Instructions for the task
This exercise calls for the line with "tin site (site", the line with "band gap 3.2 eV", and all lines between them in the material below, output exactly and with no other lines.

The records
◇ ◇ ◇ ◇ ◇
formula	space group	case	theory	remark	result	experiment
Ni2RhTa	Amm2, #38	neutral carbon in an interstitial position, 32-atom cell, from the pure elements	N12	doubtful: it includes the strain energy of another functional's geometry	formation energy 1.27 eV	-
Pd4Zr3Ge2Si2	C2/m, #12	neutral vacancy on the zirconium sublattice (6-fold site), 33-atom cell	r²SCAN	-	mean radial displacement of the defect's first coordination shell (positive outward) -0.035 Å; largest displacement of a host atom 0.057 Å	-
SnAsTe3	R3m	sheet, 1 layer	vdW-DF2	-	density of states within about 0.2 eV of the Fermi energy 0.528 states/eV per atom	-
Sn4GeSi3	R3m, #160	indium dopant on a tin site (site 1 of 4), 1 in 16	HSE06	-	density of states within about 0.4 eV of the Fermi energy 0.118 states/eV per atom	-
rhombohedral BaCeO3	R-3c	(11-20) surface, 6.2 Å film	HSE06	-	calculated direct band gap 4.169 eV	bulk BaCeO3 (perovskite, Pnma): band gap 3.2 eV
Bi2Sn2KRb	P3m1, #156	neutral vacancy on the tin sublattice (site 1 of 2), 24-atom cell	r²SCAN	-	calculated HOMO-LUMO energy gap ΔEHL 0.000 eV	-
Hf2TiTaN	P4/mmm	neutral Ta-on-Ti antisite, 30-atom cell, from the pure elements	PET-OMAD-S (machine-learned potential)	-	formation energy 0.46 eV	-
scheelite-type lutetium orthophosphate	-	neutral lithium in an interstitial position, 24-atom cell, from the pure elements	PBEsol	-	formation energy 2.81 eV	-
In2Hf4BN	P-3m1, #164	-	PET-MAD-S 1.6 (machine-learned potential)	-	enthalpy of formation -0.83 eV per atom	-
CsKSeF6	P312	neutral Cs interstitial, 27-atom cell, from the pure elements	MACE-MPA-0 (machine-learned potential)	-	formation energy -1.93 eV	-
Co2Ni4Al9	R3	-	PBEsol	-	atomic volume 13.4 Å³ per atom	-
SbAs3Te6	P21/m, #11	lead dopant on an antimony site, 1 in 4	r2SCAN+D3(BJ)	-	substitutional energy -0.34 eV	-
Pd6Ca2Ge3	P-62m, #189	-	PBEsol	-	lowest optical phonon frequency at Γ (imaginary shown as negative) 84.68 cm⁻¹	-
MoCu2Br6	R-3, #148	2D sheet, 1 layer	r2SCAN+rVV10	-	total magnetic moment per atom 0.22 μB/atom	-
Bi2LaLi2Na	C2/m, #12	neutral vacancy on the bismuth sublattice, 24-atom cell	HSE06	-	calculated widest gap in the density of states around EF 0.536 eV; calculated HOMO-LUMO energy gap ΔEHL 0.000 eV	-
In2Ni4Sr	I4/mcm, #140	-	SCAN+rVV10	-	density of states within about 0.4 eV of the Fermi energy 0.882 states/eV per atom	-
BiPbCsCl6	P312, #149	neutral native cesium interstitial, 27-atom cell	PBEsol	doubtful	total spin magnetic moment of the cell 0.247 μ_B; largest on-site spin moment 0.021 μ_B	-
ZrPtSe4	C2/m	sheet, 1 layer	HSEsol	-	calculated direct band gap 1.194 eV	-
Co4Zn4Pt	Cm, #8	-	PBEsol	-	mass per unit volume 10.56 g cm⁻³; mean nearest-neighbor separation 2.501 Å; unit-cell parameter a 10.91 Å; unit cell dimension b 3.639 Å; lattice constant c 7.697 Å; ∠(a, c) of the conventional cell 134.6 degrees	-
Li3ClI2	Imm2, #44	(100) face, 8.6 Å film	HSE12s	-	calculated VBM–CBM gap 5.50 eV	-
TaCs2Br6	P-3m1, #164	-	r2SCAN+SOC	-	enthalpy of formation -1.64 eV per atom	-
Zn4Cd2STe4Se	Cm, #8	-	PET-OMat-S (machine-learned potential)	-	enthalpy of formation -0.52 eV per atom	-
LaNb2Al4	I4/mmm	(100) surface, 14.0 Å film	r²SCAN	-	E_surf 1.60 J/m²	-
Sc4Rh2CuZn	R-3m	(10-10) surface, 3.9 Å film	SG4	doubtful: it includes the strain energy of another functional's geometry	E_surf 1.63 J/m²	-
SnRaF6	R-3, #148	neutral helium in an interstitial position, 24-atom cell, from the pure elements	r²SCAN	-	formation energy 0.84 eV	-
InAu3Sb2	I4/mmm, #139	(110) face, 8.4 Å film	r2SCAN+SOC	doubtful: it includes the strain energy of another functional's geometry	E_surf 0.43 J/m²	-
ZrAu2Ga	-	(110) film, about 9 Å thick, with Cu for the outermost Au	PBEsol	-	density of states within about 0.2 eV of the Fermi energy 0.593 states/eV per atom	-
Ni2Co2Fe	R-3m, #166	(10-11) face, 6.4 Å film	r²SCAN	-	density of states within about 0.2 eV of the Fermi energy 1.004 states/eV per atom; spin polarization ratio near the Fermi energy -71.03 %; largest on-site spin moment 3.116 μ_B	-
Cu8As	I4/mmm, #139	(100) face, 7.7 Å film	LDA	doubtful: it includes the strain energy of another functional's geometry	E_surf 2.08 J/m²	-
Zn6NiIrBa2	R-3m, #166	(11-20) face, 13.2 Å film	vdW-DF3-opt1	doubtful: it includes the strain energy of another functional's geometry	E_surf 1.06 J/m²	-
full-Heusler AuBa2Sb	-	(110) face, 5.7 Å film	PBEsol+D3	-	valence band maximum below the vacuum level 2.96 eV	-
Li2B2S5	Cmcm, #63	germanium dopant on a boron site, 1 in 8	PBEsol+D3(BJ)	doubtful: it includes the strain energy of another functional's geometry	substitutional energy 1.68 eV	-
◇ ◇ ◇ ◇ ◇
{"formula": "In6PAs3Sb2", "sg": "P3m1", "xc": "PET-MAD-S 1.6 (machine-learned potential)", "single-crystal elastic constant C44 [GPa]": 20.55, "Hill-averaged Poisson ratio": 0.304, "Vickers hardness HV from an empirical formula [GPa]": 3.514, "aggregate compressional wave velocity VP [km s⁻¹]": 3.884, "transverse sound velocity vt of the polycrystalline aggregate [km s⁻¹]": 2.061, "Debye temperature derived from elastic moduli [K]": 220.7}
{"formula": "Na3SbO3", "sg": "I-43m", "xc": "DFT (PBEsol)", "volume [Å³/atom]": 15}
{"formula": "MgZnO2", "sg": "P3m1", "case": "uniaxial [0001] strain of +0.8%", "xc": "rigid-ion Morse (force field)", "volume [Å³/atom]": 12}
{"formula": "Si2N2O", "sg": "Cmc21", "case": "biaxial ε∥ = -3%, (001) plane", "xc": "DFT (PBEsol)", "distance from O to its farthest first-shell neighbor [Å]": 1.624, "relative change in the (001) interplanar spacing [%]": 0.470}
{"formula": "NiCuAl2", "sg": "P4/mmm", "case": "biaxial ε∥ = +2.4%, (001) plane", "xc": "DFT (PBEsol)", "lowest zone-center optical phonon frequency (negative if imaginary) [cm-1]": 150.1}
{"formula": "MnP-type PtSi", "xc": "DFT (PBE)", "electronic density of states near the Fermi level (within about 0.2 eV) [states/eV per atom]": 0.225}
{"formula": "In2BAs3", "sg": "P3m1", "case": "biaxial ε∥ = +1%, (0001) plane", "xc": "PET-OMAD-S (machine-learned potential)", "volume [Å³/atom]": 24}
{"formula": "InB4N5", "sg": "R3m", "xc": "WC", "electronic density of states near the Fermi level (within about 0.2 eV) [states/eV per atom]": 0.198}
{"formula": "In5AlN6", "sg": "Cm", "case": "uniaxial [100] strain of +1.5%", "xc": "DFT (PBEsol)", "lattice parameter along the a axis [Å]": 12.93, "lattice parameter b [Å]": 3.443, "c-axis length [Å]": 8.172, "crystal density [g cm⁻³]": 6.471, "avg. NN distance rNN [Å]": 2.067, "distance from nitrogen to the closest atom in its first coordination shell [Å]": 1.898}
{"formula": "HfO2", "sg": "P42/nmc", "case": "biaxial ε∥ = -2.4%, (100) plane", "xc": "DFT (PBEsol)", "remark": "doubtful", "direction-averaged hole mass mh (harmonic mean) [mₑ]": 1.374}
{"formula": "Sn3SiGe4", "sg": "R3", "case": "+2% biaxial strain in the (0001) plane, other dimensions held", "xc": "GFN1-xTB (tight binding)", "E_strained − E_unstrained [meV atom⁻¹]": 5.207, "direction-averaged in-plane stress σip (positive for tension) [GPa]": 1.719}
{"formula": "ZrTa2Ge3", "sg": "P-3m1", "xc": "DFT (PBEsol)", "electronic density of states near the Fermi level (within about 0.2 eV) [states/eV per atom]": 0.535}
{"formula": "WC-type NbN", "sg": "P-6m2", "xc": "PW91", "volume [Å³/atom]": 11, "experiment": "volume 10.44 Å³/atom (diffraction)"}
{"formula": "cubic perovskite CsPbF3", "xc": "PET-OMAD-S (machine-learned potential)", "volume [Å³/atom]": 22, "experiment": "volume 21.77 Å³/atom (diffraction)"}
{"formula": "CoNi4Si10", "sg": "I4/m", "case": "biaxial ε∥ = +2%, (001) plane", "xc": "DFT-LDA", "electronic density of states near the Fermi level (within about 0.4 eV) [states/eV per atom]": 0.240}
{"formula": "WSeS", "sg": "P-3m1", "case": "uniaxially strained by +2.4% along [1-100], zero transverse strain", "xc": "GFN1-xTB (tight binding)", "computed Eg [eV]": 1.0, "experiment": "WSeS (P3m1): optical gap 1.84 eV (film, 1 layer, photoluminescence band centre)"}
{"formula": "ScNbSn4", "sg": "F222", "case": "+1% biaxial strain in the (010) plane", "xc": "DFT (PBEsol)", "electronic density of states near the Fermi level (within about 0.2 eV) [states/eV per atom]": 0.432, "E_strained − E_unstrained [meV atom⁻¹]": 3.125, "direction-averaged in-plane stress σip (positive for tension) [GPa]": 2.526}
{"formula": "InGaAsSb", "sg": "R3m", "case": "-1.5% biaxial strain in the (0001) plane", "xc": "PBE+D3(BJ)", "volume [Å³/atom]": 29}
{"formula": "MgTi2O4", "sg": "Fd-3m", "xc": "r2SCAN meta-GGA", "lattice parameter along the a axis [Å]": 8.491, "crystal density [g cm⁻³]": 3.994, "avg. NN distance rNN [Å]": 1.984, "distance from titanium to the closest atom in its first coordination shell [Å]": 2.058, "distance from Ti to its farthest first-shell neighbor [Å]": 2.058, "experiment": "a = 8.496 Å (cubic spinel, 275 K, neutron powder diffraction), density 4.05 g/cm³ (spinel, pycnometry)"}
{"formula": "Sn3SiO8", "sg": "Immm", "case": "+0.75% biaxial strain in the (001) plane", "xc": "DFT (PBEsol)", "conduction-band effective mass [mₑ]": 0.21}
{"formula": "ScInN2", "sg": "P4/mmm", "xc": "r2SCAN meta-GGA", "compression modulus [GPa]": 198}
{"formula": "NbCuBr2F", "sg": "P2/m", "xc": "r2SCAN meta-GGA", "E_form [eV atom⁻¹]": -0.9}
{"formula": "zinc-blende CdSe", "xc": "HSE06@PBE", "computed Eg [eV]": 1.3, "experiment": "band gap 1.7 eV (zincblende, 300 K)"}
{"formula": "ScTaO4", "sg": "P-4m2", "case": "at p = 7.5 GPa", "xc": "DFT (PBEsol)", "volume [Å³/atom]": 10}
◇ ◇ ◇ ◇ ◇
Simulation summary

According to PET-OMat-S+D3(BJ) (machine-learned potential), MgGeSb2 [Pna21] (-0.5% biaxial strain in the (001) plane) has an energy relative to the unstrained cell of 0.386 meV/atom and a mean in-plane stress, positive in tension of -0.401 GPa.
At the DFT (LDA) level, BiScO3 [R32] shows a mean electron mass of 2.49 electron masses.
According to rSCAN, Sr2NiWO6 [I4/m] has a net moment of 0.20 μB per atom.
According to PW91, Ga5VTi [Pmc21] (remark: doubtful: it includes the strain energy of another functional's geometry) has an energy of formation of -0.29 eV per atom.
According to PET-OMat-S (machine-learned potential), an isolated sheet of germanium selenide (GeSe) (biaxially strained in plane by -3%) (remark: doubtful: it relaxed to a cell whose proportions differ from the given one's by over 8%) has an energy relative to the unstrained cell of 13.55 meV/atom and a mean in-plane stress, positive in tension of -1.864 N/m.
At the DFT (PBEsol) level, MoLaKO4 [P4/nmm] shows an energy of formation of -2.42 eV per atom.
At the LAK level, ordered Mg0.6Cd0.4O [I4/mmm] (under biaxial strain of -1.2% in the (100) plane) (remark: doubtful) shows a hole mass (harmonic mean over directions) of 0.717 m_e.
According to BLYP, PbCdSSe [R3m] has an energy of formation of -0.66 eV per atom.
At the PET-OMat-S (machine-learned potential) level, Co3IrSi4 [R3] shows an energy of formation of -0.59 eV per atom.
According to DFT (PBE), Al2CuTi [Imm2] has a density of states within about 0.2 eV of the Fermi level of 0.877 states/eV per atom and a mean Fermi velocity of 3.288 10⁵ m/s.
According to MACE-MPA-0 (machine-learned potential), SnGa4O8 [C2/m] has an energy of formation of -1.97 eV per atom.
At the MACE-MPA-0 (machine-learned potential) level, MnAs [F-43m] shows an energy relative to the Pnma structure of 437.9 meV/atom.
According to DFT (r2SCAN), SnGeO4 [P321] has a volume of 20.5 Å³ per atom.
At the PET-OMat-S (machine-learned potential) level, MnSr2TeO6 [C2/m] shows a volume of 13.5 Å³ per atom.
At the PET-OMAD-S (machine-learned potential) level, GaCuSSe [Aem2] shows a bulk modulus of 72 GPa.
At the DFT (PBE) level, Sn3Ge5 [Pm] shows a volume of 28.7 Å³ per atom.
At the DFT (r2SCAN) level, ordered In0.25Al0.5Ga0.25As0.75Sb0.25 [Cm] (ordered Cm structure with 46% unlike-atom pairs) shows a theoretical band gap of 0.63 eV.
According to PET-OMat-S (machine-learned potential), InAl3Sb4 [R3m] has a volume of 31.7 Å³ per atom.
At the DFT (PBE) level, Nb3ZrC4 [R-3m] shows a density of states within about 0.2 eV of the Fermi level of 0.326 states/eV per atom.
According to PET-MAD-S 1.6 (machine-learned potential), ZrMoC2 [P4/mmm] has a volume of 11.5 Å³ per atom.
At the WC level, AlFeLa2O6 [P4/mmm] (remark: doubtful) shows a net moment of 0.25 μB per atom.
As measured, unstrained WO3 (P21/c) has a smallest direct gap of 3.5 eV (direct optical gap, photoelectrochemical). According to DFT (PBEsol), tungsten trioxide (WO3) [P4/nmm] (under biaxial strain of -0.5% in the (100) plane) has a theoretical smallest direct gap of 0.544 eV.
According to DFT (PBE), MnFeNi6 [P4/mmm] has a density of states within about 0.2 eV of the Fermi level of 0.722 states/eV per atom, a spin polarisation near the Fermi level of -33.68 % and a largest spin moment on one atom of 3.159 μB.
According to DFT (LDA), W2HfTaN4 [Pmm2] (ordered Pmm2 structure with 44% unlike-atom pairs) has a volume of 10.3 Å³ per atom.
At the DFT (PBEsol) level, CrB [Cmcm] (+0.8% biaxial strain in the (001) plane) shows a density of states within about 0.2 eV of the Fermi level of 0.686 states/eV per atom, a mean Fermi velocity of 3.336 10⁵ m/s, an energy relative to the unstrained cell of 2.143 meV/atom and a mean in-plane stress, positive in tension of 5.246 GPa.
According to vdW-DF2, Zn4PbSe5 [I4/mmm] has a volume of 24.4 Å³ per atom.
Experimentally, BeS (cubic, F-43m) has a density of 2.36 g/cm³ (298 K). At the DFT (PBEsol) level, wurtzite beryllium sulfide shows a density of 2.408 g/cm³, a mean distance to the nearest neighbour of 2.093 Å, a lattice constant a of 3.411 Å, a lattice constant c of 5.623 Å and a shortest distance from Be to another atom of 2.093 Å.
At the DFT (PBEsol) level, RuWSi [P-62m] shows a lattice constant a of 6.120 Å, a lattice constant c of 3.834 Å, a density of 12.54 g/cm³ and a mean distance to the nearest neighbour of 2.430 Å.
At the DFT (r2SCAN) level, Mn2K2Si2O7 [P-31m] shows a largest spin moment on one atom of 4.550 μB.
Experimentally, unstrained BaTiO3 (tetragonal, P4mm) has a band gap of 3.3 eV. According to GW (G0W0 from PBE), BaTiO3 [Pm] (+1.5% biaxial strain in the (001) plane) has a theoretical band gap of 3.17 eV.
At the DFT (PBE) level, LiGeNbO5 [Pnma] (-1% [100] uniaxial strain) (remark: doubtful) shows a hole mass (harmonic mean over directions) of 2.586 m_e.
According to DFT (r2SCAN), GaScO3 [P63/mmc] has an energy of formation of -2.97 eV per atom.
◇ ◇ ◇ ◇ ◇
Solved problem
Sn4GeSi3	R3m, #160	indium dopant on a tin site (site 1 of 4), 1 in 16	HSE06	-	density of states within about 0.4 eV of the Fermi energy 0.118 states/eV per atom	-
rhombohedral BaCeO3	R-3c	(11-20) surface, 6.2 Å film	HSE06	-	calculated direct band gap 4.169 eV	bulk BaCeO3 (perovskite, Pnma): band gap 3.2 eV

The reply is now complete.